Changes jolting the global auto industry could hit Kansas City sooner than we think — with devastating impact on the region’s economy.
If you wonder how such forces could impact us, look no further than KCAP, Ford Motor Company’s Kansas City Assembly Plant in Claycomo, which is the largest manufacturing site in the region. Then ponder General Motors’ December announcement of plant closings in Ohio and Michigan.
In the auto business, nothing is ever certain.
New automobile options are reducing consumer automobile demand. Growing product segments such as self-driving and electric vehicles may require automakers to make costly changes to their plants.
The auto industry is the largest exporter from the U.S., but trade tensions could change that.
It’s tempting to think that KCAP is safe from these forces. After all, it produces two historically well-selling vehicles
But the plant still affected by those factors, and uses large amounts of metal, which are affected by recent tariffs.
Last year, Ford put 2,000 KCAP workers on temporary layoff because of slower Transit sales.

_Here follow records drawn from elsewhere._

Compound  Symmetry  Functional  Predicted energy gap [eV]
BaYAlTiO6  Cm  ML-DFT-HSE06  4.14
C₆H₁₀AuCl  P4₁  ML-DFT-HSE06  4.88
MgZnNi₂F₁₆  R-3  ML-DFT-HSE06  2.40
Ca6Mg4Si25N40  C2/c  an ML model of an optimally tuned hybrid  5.26
La2LuMgTi2O9F  P1  ML-DFT-HSE06  4.57
Na₂Li₄Np₂PaTe₃Se₆  P-1  ML-DFT-HSE06  1.54
Al₄HfS₈  P2/m  ML-GW (G0W0@r2SCAN)  2.07
Sr₃Mg₆Ti₂Zn₃Se₁₇  P-1  ML-G0W0 with spin-orbit coupling  2.01
Cs₂Sr₂S₃  R-3m  ML-G0W0 with spin-orbit coupling  4.01
Sr8La3Al3Ge7O30  C2/c  ML-DFT-HSE06  2.80
AlAuP₈F₂₄  R3m  ML-HSE06+D3  4.65
BAl₃Sb₄  Pmn2₁  ML-HSE06+D3  1.20
Cs₃PAs₄·7H₂O  P2₁  ML-DFT-HSE06  4.02
La2Sr3Se3  P63/mcm  ML-DFT-HSE06  0.00
Ca₂CoO₃  Pmmn  ML-GW (G0W0@r2SCAN)  3.00
CsRbH₇N₃  P4₂/nmc  ML-DFT-HSE06  3.54
LiVCdSe₃S  P-1  ML-DFT-HSE06  1.76
Hf2MoZn  P6/mmm  ML-DFT-HSE06  0.00
Ca₈Mg₃CdTe₁₂  Cmmm  ML-DD-RSH-CAM with spin-orbit coupling  2.06
MgZn₃As₄  P2₁  ML-DFT-HSE06  1.02
HgCN2  P21/c  ML-GW (G0W0@r2SCAN)  3.68
Bi₂Sr₈S₅  P3m1  ML-DFT-HSE06  0.85
LuBiF₆  R32  ML-DFT-HSE06  6.65
Ca₇ZnIn₁₆O₃₂  P-43m  ML-DD-r2SCANH with spin-orbit coupling  4.54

President and CEO of Associated Industries of Missouri Ray McCarty had this to say in regard to the plant:
“As one of the co-chairs of the Ford 2020 Task Force that helped pass the incentives and the leader of the state’s foremost manufacturing advocate, it is essential that the hard fought victory to make the Claycomo plant relevant is not lost. Suppliers and workers that depend on the Claycomo plant need to remember that the victory we won by convincing legislators to embrace incentives for retaining jobs. making investments in new products and benefiting suppliers was groundbreaking at the time. The Missouri Senate had closed the door on nearly all incentives and Gov. Nixon wasn’t that thrilled about helping initially either. But Associated Industries of Missouri joined forces with union leaders (not always on the same page) and workforce developers and we convinced them to put aside their doubt and embrace Claycomo incentives. The results, as noted in this article, have been phenomenal. Not only were the jobs at the time saved, the plant has grown to be one of the most important in the Ford system. Leaders should learn from this experience – properly used incentives can produce results. We thank the leadership at Ford for not giving up and leading the fight to save those jobs.”